Currently I am sitting outside and in the distance I can hear cars’ horns blaring. Which is common in Mexico but today it means something else. Today there is a march going on outside the front entrance of UPAEP. Because of this march, traffic is building up and all the drivers honk their horns. Blare their horns.
I am sitting outside unable to participate in the march because it is illegal to protest in Mexico and my director advised me not to. But I want to. Because this march is protesting femicide. A young woman (who was a fellow student at UPAEP) was raped and murdered a few weeks ago. There have been 80+ cases of femicide this year in the city of Puebla alone. A few weeks ago a couple of girls were assaulted near the UPAEP campus. This march is protesting against femicide and to change the missing persons law so that a family doesn’t have to wait 72 hours to being their search for their loved one.
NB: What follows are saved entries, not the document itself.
(0001) face of beta-Si₃N₄ carrying 6.0 NH₂ sites and 6.0 NH sites per nm², band of the antisymmetric Si-N stretch of NH bonded to two Si (one mode per cell) at the reacting site before the step N-H* + Hf(NMe2)4 → N-Hf(NMe2)3* + HNMe2, A_cell = 1.5 nm² | rev-vdW-DF2 | mean bond length ⟨r⟩ of the stretching bonds 1.718 angstrom
amorphous InGaZnO₄ (a-InGaZnO₄), O atom (bonded to 2 In and 1 Ga; 2.86 Å from the defect) at an O vacancy (charge +2; the missing O was bonded to 3 In; nearest metals In at 2.1 Å, In at 2.2 Å, In at 2.2 Å, Zn at 3.0 Å and In at 3.2 Å) | r²SCAN (remark: such values missed their lab check; a learned potential made the glass) | ¹⁷O quadrupolar coupling constant C_Q 5.15 MHz | quadrupolar asymmetry 0.05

First-principles data

monoclinic NiVBiO₆ (Cc) by RPBE -> calculated band gap 0.21 eV
rhombohedral Mn₃Co₃S₈ (R-3m), +1.2% biaxial strain in the (0001) plane by GGA-PBE -> net magnetic moment 0.44 μB/atom
tetragonal SrPbZr₂O₆ (I-42m), +3% biaxial strain in the (001) plane by MACE-MPA-0 (machine-learned potential) -> lowest optical phonon at the zone centre (negative if imaginary) -111.8 cm⁻¹
monoclinic Zr₃Si₃N₈ (C2) by GLLB-SC -> mean electron effective mass 0.77 m_e
rhombohedral Hf₅SiN₈ (R-3m) by GGA-PBEsol -> volume 12.2 Å³/atom
tetragonal Pb₂HfSnO₆ (P4/mmm) by r2SCAN+rVV10 -> mean electron effective mass 0.29 m_e
orthorhombic Sn₂GeSi (Pmm2) by PET-MAD-S 1.6 (machine-learned potential) (remark: without LO-TO splitting) -> highest zone-center phonon frequency 338 cm-1
cubic NbAu₇ (Im-3m), on the lattice of FeAu7 by revPBE -> density of states within about 0.2 eV of the Fermi level 1.422 states/eV per atom
orthorhombic K₂Ag₈Te₃Se₃ (Pmm2) by MACE-MPA-0 (machine-learned potential) -> volume 26.7 Å³/atom
ZrSnSe4 (P-4m2) by AM05 (remark: doubtful: it includes the strain energy of another functional's geometry) -> formation energy -0.68 eV/atom
face-centered cubic platinum by GGA-PBEsol -> density of states within about 0.2 eV of the Fermi level 1.787 states/eV per atom, mean Fermi velocity 4.305 10⁵ m/s, melting point 1830 K; vs observed: melting point 1770 °C (99.9% Pt)
monoclinic TiSi₂O₆ (C2), +1.6% uniaxial strain along [010] by LDA -> calculated smallest direct gap 4.304 eV
tetragonal Cu₂MnTiS₄ (I-42m) by GGA-PBEsol (remark: not the ground state) -> net magnetic moment 0.62 μB/atom
monoclinic Hf₂TiTaO₈ (P2), on the lattice of Hf2TiVO8 by GGA-PBEsol (remark: doubtful) -> density of states within about 0.4 eV of the Fermi level 0.310 states/eV per atom, spin polarisation near the Fermi level 62.77 %
HfSnS2Se2 (P3m1), -3.6% biaxial strain in the (0001) plane by LDA -> calculated band gap 0.00 eV
tetragonal ScAlN₂ (P4/mmm), on the lattice of ScGaN2 by PBE0 -> calculated smallest direct gap 2.694 eV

Calculated properties

At the HSE06+D3 level, CIF<sub>3</sub> (Cmc2<sub>1</sub>, #36) (+0.75% equibiaxial strain in (010)) shows a cell volume per atom of 21.8 Å³/atom.
According to r2SCAN, Ni<sub>4</sub>ReY (F-43m, #216) (cell parameters taken from YMnNi<sub>4</sub>) has a magnetic moment per atom of 0.68 μB/atom.
At the PBEsol level, Al<sub>4</sub>CO<sub>4</sub> (Cmc2<sub>1</sub>, #36) shows a median energy of optical excitations of 8.780 eV.
At the r²SCAN+rVV10 level, ZnCo<sub>2</sub>RuSc<sub>4</sub> (R-3m, #166) shows a formation enthalpy of -0.37 eV per atom.
According to r2SCAN, Bi<sub>2</sub>O<sub>2</sub>S (Pnnm, #58) (+0.5% equibiaxial strain in (100)) (remark: doubtful) has a reciprocal of the direction-averaged inverse hole effective mass of 0.916 m_0.
At the optB88-vdW level, VMo<sub>2</sub>S<sub>4</sub>Se<sub>2</sub> (P3m1, #156) shows a magnetic moment per atom of 0.10 μB/atom.
At the r2SCAN level, HgNi<sub>2</sub>Sc<sub>3</sub> (P4/mmm, #123) shows a unit cell dimension a of 3.215 Å, a c-axis lattice parameter of 10.15 Å, a theoretical density of 7.170 g/cm^3 and a mean nearest-neighbor separation of 2.783 Å.
At the mBEEF level, AuCu3-type Al<sub>3</sub>Pu (+4.5% equibiaxial strain in (001)) shows a DOS within ~0.4 eV of E<sub>F</sub> of 1.044 states/eV per atom, a largest atomic spin magnetic moment of 5.457 μ_B, an E(ε) − E(0) of 37.77 meV per atom and a mean in-plane stress σ<sub>∥</sub> (positive = tensile) of 6.513 GPa.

Computed values

- RbK₂Cu₃P₂ (R3̄m): r²SCAN crystal density 3.65 g/cm³, cohesion energy 3.03 eV atom⁻¹
- K3CeF6 (P21/c): r2SCAN+U crystal density 3.15 g/cm³, energy above the lowest-energy combination of other phases 43 meV per atom
- Zr₄Sb₂H (I4mm): r²SCAN crystal density 7.36 g/cm³, energy above the lowest-energy combination of other phases -9 meV per atom, cohesion energy 5.06 eV atom⁻¹, D(EF) 0.37 per eV per atom
- Sc₂Co₃Si (R3̄m): r²SCAN crystal density 5.95 g/cm³, cohesion energy 4.98 eV atom⁻¹, D(EF) 0.536 per eV per atom
- NaIrPtB2 (Fdd2): PBE crystal density 9.81 g/cm³, energy above the lowest-energy combination of other phases -63 meV per atom, cohesion energy 5.65 eV atom⁻¹, D(EF) 0.07 per eV per atom
- ordered CdHf₀.₅Ti₀.₅O₃ (R3): PBE crystal density 7.06 g/cm³, energy above the lowest-energy combination of other phases 12 meV per atom, cohesion energy 5.55 eV atom⁻¹
- TaOF₃ (I4̄): r2SCAN+rVV10 crystal density 6.50 g/cm³, energy above the lowest-energy combination of other phases 50 meV per atom, cohesion energy 6.16 eV atom⁻¹
- CsMoCl4 (Cmcm): r2SCAN+U crystal density 3.10 g/cm³, energy above the lowest-energy combination of other phases 113 meV per atom
- Cs2Ti2O5 (C2/m): r²SCAN crystal density 4.54 g/cm³, energy above the lowest-energy combination of other phases -16 meV per atom, cohesion energy 5.67 eV atom⁻¹
- Pd₆AuBi (Fm3̄m): r²SCAN crystal density 13.31 g/cm³, energy above the lowest-energy combination of other phases -24 meV per atom, cohesion energy 3.97 eV atom⁻¹, D(EF) 0.58 per eV per atom
- Cs3Au3Sb2 (Cmce): r²SCAN crystal density 6.36 g/cm³, energy above the lowest-energy combination of other phases -47 meV per atom
- L12 MnNi₃ (Pm3̄m): r²SCAN crystal density 8.59 g/cm³, cohesion energy 4.50 eV atom⁻¹, D(EF) 0.439 per eV per atom
- NaSb(BO3)2 (R-3): r²SCAN crystal density 4.07 g/cm³, cohesion energy 5.51 eV atom⁻¹
- ordered Cs₀.₅Rb₀.₅PdF₃ (Fm3̄m): r2SCAN+rVV10 crystal density 5.65 g/cm³, energy above the lowest-energy combination of other phases 1 meV per atom, cohesion energy 3.76 eV atom⁻¹
- CaNiGe₂O₆ (C2/c): r2SCAN+U crystal density 4.79 g/cm³, energy above the lowest-energy combination of other phases 6 meV per atom
- K₅Ag₃F₁₂ (C2/m): r²SCAN crystal density 3.74 g/cm³, energy above the lowest-energy combination of other phases 21 meV per atom, cohesion energy 3.34 eV atom⁻¹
In(101)/BeAl₂O₄(101) interface by r²SCAN+rVV10 → spacing 1.73 Å
NbB(010)/Sb₂Se₃(100) interface by r²SCAN+rVV10 → shortest distance across 2.37 Å, interface dipole -0.85 eV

crystal & symmetry & case & method & net spin on all the Si atoms [electrons] & net spin on all the V atoms [electrons] \\
\hline
diamond cubic Si & Fd$\bar{3}$m, cubic & vanadium at a substitutional site, -1 charge state, spin-1, nearly tetrahedral (T$_d$) & hybrid DFT (HSE06) & -0.24 & 2.23 \\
{"formula": "Y3Au2Zn", "case": "slab model of the (110) surface, thickness t ≈ 13 Å", "xc": "DFT-HSE06", "electronic density of states near the Fermi level (within about 0.2 eV) [states/eV per atom]": 0.567}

I am sitting outside because my class was cancelled because my professor felt obligated to participate in this march.
I am sitting outside thinking about the fact that I didn’t even recognize or know the word femicide until today. Until today I lived in a world where femicide wasn’t a word. And now I don’t. I know that to be a women is to be unsafe. It means to be cautious. It means I can’t walk home alone at night and sometimes even during the day.
I’m sitting outside in Puebla, Mexico- the safest city in Mexico- and I don’t feel safe enough to walk home alone during the day.
I’m sitting outside and for once it’s quiet. Everyone has left to join in on the march.